- [REQUIREMENT]: As the lines appear below, please set them down exactly, starting at the first and finishing with the one containing "1. monoclinic HfO2".

Collected data entries:
━━━━━━━━━━

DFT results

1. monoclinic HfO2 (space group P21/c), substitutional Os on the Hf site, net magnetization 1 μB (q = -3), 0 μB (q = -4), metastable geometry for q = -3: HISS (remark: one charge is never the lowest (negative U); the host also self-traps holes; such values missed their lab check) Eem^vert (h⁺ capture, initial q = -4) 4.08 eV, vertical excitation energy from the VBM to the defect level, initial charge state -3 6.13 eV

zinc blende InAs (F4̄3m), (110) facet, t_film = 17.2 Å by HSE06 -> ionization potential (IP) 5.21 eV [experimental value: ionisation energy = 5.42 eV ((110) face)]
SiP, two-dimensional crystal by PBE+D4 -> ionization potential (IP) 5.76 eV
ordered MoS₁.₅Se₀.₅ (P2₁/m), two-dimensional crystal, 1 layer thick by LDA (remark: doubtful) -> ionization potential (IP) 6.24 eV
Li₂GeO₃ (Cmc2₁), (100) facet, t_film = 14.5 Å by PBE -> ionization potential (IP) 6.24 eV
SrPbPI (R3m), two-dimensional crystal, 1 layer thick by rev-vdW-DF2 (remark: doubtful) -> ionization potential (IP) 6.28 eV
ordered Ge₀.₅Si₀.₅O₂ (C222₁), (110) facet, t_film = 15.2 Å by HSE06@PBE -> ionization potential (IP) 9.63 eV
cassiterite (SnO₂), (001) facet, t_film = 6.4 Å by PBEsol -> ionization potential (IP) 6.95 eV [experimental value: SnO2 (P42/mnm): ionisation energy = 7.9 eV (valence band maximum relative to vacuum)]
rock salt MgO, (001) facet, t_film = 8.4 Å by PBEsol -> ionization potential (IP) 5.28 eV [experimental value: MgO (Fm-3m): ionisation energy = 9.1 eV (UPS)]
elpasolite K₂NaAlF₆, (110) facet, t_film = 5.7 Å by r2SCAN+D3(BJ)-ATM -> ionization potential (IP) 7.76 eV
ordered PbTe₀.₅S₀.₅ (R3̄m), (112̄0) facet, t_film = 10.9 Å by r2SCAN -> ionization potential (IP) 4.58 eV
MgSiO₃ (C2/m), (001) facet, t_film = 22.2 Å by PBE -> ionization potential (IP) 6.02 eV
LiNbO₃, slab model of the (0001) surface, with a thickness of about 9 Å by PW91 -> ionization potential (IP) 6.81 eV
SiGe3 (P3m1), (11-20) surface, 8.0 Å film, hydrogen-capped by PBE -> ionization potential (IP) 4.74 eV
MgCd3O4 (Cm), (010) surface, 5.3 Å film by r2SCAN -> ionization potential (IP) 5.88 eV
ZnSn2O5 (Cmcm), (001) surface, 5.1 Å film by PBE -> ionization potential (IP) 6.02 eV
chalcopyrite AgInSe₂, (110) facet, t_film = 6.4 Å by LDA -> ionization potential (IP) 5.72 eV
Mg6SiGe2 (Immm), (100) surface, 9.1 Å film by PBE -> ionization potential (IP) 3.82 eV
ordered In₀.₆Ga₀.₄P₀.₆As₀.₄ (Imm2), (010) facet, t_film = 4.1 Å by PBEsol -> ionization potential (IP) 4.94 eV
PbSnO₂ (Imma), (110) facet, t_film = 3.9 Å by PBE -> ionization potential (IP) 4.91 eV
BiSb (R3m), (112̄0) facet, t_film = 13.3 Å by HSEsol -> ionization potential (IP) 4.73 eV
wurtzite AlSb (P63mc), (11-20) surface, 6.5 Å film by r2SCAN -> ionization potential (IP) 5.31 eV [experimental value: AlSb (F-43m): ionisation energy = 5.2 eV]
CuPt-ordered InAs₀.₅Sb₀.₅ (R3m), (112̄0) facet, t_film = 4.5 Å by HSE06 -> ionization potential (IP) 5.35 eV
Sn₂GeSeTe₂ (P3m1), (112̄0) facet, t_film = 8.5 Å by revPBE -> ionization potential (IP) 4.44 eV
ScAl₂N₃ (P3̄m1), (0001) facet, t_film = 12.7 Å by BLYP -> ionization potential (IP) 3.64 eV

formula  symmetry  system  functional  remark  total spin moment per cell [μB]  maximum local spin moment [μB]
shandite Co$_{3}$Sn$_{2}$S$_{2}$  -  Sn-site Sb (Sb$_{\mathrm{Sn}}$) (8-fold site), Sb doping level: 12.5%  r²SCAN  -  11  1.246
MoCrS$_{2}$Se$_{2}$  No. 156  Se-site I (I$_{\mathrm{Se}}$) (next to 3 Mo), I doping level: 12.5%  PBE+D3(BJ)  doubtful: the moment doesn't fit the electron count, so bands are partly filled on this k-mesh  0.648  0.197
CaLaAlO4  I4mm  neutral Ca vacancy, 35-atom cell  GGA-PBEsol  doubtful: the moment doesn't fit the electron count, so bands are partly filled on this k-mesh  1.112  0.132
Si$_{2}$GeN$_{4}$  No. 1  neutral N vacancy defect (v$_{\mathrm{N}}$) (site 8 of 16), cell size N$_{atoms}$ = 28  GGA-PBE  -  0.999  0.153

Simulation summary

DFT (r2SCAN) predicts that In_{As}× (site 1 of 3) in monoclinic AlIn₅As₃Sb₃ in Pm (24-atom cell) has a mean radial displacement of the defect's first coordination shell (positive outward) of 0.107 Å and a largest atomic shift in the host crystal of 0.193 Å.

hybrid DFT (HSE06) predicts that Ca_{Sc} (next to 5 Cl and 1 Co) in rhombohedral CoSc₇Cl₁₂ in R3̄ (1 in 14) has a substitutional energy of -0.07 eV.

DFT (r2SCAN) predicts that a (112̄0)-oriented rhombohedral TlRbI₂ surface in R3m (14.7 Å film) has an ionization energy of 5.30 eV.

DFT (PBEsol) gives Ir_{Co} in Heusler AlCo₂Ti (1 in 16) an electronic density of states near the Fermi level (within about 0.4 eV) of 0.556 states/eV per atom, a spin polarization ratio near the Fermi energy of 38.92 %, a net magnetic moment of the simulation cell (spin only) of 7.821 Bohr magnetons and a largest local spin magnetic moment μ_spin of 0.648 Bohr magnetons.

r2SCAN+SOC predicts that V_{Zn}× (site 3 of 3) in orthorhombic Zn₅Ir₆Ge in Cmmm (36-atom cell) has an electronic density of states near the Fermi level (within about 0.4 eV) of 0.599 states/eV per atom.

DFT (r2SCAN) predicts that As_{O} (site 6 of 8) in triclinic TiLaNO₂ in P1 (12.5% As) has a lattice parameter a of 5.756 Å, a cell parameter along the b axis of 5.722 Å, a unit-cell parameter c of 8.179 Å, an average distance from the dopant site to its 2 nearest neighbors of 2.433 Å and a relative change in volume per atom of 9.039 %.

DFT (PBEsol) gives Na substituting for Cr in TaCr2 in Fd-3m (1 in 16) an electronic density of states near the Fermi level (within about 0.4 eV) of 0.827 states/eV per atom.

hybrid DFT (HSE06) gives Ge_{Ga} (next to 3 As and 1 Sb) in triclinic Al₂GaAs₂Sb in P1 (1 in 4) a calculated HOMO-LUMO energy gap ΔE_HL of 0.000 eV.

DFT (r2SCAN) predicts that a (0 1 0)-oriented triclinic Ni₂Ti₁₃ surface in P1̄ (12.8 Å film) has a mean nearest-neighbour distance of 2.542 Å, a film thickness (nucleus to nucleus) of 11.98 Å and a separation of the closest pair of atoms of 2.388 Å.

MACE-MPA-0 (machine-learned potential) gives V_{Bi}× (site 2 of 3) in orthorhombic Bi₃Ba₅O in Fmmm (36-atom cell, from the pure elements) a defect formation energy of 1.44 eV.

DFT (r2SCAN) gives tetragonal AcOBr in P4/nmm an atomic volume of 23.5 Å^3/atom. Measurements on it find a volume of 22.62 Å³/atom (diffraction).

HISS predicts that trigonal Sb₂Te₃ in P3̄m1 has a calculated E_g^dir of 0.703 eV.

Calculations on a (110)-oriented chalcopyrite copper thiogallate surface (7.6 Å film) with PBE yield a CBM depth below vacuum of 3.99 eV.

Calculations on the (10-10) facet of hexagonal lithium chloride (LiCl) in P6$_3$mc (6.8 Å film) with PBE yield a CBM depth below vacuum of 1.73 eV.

━━━━━━━━━━

- [SOLUTION TO THE EXERCISE]:
DFT results

1. monoclinic HfO2 (space group P21/c), substitutional Os on the Hf site, net magnetization 1 μB (q = -3), 0 μB (q = -4), metastable geometry for q = -3: HISS (remark: one charge is never the lowest (negative U); the host also self-traps holes; such values missed their lab check) Eem^vert (h⁺ capture, initial q = -4) 4.08 eV, vertical excitation energy from the VBM to the defect level, initial charge state -3 6.13 eV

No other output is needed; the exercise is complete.